- [REQUIRED WORK]:
Taking the listing below, restate word for word each line from the line with "0.10 eV per" to the line with "hexagonal scandium gallium", ends included, and stop there.

- [MATERIAL PROVIDED]:

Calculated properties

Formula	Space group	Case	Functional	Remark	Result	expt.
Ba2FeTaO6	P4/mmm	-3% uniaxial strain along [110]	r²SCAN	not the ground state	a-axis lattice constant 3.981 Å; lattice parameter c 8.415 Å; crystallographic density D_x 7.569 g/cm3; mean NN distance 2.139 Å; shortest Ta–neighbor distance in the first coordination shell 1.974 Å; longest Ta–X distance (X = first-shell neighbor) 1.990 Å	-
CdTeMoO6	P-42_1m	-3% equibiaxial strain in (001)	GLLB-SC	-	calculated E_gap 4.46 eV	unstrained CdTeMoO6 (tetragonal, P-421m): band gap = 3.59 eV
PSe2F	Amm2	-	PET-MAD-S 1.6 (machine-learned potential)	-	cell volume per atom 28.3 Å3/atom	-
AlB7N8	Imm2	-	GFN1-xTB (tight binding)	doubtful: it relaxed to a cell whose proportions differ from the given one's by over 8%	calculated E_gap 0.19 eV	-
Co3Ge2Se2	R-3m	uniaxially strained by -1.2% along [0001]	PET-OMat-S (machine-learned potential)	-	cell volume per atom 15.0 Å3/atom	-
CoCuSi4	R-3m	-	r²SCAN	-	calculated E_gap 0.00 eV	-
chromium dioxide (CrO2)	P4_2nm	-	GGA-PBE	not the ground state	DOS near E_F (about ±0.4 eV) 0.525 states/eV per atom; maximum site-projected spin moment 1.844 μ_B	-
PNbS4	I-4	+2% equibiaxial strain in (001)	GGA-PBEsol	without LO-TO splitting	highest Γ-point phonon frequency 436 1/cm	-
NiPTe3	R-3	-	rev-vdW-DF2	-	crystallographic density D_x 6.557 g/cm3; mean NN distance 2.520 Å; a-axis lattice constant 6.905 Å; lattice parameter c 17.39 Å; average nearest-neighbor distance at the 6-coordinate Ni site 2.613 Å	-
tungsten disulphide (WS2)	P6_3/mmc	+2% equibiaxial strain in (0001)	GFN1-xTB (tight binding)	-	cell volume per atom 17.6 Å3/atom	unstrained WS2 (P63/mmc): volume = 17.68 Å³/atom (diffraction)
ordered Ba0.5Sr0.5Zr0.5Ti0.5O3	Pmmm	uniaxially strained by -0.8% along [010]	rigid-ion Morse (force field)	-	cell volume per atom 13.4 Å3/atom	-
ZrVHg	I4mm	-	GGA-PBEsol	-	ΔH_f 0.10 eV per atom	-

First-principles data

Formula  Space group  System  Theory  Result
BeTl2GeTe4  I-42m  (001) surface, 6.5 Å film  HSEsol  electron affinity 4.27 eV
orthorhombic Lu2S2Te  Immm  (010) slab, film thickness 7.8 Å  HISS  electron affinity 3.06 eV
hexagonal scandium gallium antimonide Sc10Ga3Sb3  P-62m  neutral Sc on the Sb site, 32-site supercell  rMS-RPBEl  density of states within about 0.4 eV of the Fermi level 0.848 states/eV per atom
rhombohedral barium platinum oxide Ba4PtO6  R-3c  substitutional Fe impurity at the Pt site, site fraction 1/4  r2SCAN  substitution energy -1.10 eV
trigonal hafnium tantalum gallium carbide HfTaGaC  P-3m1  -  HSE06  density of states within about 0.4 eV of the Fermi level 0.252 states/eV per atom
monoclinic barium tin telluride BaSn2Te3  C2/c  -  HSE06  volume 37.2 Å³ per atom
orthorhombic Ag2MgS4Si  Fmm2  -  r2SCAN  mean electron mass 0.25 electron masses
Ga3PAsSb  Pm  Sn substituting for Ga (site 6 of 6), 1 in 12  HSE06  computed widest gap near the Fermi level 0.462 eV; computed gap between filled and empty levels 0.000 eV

---

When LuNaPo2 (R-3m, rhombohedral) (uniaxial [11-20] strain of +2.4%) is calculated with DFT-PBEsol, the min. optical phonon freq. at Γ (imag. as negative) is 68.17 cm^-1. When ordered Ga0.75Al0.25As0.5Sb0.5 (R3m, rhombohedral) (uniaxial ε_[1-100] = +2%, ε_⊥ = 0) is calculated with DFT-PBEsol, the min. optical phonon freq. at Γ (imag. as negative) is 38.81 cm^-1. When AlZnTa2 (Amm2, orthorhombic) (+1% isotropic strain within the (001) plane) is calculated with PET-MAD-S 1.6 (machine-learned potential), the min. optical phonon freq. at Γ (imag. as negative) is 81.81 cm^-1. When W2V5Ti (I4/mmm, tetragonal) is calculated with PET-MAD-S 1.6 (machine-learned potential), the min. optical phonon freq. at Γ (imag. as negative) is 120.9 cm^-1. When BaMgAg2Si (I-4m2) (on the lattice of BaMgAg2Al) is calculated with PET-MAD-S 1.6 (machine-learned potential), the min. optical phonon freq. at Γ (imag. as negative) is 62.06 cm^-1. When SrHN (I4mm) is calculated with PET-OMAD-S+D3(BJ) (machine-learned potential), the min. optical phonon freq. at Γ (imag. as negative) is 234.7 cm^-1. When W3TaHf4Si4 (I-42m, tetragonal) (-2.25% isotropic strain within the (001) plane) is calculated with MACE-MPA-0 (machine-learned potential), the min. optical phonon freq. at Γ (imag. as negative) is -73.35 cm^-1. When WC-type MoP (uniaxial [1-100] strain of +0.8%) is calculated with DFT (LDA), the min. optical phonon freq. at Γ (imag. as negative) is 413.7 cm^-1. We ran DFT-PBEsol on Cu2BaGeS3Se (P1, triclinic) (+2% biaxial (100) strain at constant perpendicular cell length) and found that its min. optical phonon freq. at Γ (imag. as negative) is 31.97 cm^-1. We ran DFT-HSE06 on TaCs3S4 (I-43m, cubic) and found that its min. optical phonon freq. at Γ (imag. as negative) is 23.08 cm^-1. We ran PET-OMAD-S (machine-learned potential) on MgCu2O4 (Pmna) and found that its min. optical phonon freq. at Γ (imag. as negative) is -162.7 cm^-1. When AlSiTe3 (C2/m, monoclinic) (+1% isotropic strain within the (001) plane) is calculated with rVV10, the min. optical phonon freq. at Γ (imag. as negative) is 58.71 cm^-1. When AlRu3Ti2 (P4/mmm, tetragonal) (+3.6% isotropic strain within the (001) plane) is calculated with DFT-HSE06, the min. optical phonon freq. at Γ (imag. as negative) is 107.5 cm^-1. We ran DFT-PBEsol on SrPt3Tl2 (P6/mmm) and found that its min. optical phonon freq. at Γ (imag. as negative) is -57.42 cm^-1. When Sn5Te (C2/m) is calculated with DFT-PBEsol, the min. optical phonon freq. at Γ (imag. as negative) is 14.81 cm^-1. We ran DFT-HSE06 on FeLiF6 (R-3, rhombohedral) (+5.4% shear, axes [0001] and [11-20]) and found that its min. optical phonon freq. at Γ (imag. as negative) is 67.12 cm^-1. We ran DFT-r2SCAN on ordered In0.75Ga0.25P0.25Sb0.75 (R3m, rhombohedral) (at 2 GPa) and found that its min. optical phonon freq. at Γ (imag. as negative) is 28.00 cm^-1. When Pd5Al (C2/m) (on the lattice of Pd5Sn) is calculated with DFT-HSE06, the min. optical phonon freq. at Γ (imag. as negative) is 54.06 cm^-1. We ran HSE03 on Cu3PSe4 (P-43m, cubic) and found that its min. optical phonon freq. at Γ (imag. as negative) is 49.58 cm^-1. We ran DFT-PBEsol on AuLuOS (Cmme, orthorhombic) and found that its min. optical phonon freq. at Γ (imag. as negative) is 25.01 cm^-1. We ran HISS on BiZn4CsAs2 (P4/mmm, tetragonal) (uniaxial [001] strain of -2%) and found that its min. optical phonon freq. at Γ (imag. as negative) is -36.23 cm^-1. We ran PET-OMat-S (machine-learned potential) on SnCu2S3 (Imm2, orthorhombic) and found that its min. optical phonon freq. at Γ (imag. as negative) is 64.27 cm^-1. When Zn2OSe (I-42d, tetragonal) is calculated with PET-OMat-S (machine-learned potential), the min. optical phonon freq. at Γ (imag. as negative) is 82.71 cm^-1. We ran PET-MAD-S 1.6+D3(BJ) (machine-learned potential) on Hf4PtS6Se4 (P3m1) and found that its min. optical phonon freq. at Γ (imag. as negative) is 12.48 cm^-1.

...

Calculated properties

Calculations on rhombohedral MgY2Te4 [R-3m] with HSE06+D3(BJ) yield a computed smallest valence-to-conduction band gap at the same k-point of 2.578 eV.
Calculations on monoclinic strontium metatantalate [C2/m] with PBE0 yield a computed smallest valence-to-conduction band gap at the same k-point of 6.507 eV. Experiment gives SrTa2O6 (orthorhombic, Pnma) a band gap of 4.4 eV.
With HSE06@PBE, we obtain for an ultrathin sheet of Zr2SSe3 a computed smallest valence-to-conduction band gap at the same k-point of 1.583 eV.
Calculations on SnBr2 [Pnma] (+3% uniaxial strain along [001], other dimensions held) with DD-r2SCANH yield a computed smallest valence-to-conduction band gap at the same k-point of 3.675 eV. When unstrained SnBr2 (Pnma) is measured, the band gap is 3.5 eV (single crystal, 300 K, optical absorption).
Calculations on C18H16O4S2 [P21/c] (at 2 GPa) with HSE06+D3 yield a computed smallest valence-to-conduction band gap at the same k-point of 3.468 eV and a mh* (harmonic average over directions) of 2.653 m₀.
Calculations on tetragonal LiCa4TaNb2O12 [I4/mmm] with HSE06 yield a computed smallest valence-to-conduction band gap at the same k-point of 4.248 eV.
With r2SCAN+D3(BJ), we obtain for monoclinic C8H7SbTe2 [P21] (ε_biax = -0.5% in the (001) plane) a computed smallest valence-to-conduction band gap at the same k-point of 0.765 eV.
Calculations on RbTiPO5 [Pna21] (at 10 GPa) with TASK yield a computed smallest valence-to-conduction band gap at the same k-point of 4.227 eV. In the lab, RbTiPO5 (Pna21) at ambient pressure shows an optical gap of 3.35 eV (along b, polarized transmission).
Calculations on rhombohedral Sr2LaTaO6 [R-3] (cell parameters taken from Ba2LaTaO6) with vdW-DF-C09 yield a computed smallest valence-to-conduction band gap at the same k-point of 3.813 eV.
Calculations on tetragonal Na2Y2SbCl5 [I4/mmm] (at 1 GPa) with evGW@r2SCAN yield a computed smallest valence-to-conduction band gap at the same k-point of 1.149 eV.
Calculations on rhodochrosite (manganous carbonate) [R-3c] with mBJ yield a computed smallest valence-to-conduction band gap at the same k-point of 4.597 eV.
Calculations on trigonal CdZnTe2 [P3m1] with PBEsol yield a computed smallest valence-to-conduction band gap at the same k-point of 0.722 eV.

- [ANSWER TO THIS PROBLEM]:
ZrVHg	I4mm	-	GGA-PBEsol	-	ΔH_f 0.10 eV per atom	-

First-principles data

Formula  Space group  System  Theory  Result
BeTl2GeTe4  I-42m  (001) surface, 6.5 Å film  HSEsol  electron affinity 4.27 eV
orthorhombic Lu2S2Te  Immm  (010) slab, film thickness 7.8 Å  HISS  electron affinity 3.06 eV
hexagonal scandium gallium antimonide Sc10Ga3Sb3  P-62m  neutral Sc on the Sb site, 32-site supercell  rMS-RPBEl  density of states within about 0.4 eV of the Fermi level 0.848 states/eV per atom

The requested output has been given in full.